Over the course of this project, I have met and interviewed quite a number of dancers from all genres and styles of dance. From ballet to modern, tap to voguing, bringing out the true essence of a dancer depends a lot on not just my skills as a photographer, but also what the dancer brings to the lens.
I must first say, the vast majority of all of the dancers who have chosen to participate in my project have arrived at my studio with the utmost professionalism; on time, ready to take direction and wanting to capture the best images possible. I did have one unfortunate experience recently with a dancer (name withheld) that was a bit disheartening.
When a dancer shows up to the studio, they first report into my makeup department where they will start the process of getting ready while I am setting up the studio for the shoot.
In this one particular instance, I checked in with my dancer who was in the makeup chair to see how she was doing and discuss details on her wardrobe choices and the plan of action for her time on set.
This one particular dancer lacked the usual exuberance she demonstrated in our initial meeting (casting session) and confessed that she was "tired." With time and money spent on studio rental and support staff, telling me you are "tired" is the last thing I want to hear.

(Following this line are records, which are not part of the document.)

DFT results

DFT (r2SCAN) predicts that the (110) surface of TaNbWMo (space group P4mm) (9.0 Å film) has a ⟨dNN⟩ of 2.730 Å, a film thickness measured between the outermost atomic centers of 6.776 Å and a shortest interatomic contact of 2.719 Å.

DFT (r2SCAN) gives Cr1 Mo2 N2 Ta1 (space group P4mm, No. 99) a unit cell dimension a of 3.058 Å and a lattice parameter c of 7.622 Å.

DFT (LDA) gives the (0001) surface of Co9 Mo1 Ta2 (space group P-3m1, No. 164) (18.6 Å film) (remark: doubtful: it includes the strain energy of another functional's geometry) a surface energy of 3.44 J/m².

mBEEF gives neutral antisite cobalt on the ruthenium sublattice (Co_Ru) (site 1 of 4) in Al8 Co1 Ru7 (space group Cmmm, No. 65) (32-atom cell) an electronic density of states near the Fermi level (within about 0.4 eV) of 0.669 states/eV per atom.

DFT (r2SCAN) gives the (100) surface of Br1 H1 K2 O1 (space group P21/m, No. 11) (6.3 Å film) an ionization energy of 4.70 eV.

DFT (PBEsol) predicts that Cr1 Ru4 Ti3 (space group P4/mmm, No. 123) has an enthalpy of formation of -0.48 eV/atom.

DFT (r2SCAN) predicts that Ge1 Hf1 Ta1 (space group I4/mmm, No. 139) has an electronic density of states near the Fermi level (within about 0.2 eV) of 0.378 states/eV per atom.

DFT (r2SCAN) predicts that the (110) surface of Cd1 Te2 Zn1 (space group Pmc21, No. 26) (3.8 Å film) has a surface energy of 0.23 J/m².

HISS predicts that Cs2CaSe2 (space group C2/c) has a computed largest gap near EF of 3.401 eV and a computed E_gap (HOMO-LUMO) of 3.401 eV.

r2SCAN+rVV10 gives Fe substituting for Cu (site 1 of 2) in RhCu3 (space group I4/mmm) (1 in 24) an energy of substitution of -0.14 eV.

DFT (r2SCAN) gives C substituting for B in Nb2RuB2 (space group P4/mnc) (1 in 16) an energy of substitution of 1.42 eV.

DFT (r2SCAN) predicts that Be2 Hf1 (space group P6/mmm, No. 191) has a unit cell dimension a of 3.775 Å and a lattice parameter c of 3.169 Å. Measurements on it find a = 3.787, c = 3.159 Å (AlB2 type).

PBEsol+DMFT gives Cu1 O1 S2 Sr2 (space group Immm, No. 71) a long-time d-shell moment in the paramagnet (maximum over sites) of 0.014 μB, a maximum equal-time d-shell moment of 0.407 μB and a quasi-particle mass in units of the bare band mass of 1.004.

mTASK predicts that substitutional chromium on the zirconium site (Cr_Zr) in cubic perovskite barium zirconate (25% Cr) has a net magnetic moment of the simulation cell (spin only) of 2 μB and a largest local magnetic moment (spin contribution) of 2.496 μB.

HSE12s gives substitutional magnesium on the palladium site (Mg_Pd) (site 1 of 2) in D022 TaPd3 (space group I4/mmm, No. 139) (1 in 27) an electronic density of states near the Fermi level (within about 0.4 eV) of 0.304 states/eV per atom.

hybrid DFT (HSE06) predicts that the (100) surface of GdScSi (space group I4/mmm) (4.2 Å film) (remark: doubtful: it includes the strain energy of another functional's geometry) has a surface energy of 1.21 J/m².

sX-LDA gives the (10-10) surface of CsKNa2Te2 (space group P-3m1) (13.9 Å film) a conduction band minimum below the vacuum level of 2.86 eV.

DFT (r2SCAN) gives Ga4 Ir1 Pd3 Y2 (space group P-4m2, No. 115) an electronic density of states near the Fermi level (within about 0.4 eV) of 0.504 states/eV per atom.

HSE12s predicts that a neutral platinum-site vacancy (V_Pt) in PtGe2 (platinum digermanide) (space group P-1, No. 2) (36-atom cell) has an electronic density of states near the Fermi level (within about 0.4 eV) of 0.344 states/eV per atom.

SevenNet-l3i5 (machine-learned potential) predicts that V4Fe4Ir5 (space group I4/m) has an elastic stiffness c44 of 140.3 GPa, a ν (Hill average) of 0.368, a longitudinal acoustic velocity (polycrystalline average) of 4.931 km s⁻¹, a polycrystalline shear wave velocity of 2.254 km s⁻¹ and a ΘD (elastic) of 321.6 K.

DFT (r2SCAN) gives the (101) surface of Ga1 Ni1 Zr4 (space group P4/mcc, No. 124) (6.1 Å film) an electronic density of states near the Fermi level (within about 0.2 eV) of 1.147 states/eV per atom.

DFT (r2SCAN) gives Ta8Pd (space group I4/mmm) an electronic density of states near the Fermi level (within about 0.4 eV) of 0.815 states/eV per atom.

hybrid DFT (HSE06) gives a (001) film of Hf1 O4 Sn1 (about 10 Å thick (on the ordered crystal's own axes), with S for the outermost O) a conduction band minimum below the vacuum level of 5.38 eV.

MS0 gives substitutional antimony on the iridium site (Sb_Ir) in CaIrO3 (calcium iridate) (space group P6322, No. 182) (1 in 6) an electronic density of states near the Fermi level (within about 0.4 eV) of 0.407 states/eV per atom.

I asked her to please find a way to "wake up" in time to get on set.
Once on set, she clearly seemed unfocused and lacked the energy needed to get the job done. Unlike my other dancer, this one did not bother to stretch or do any kind of physical warm up before movement.
After shooting a few frames, it was apparent that she was not present in the space. To pull some energy out of her, I would ask her to make noises whenever she jumped! By the time I got into the second of the three wardrobe looks, I knew that this dancer was not going to bring me what I was expecting and I went ahead and cut the session short and sent her home (hopefully she went home and took a nap).
My make up assistant, who has been with me for much of the process of my project, clearly saw my disappointment in this one particular dancer and left me some encouraging words that the next dancer will be better and give me everything that they promised.
A bit of advice to anyone in the creative community - in this case, dancers...With the dance world in Los Angeles as small as it is, dancers know that word does travel in this industry. With so many dancers vying for jobs in this town, "tired" dancers can and will be replaced (cut) from the "I Am Dance" project.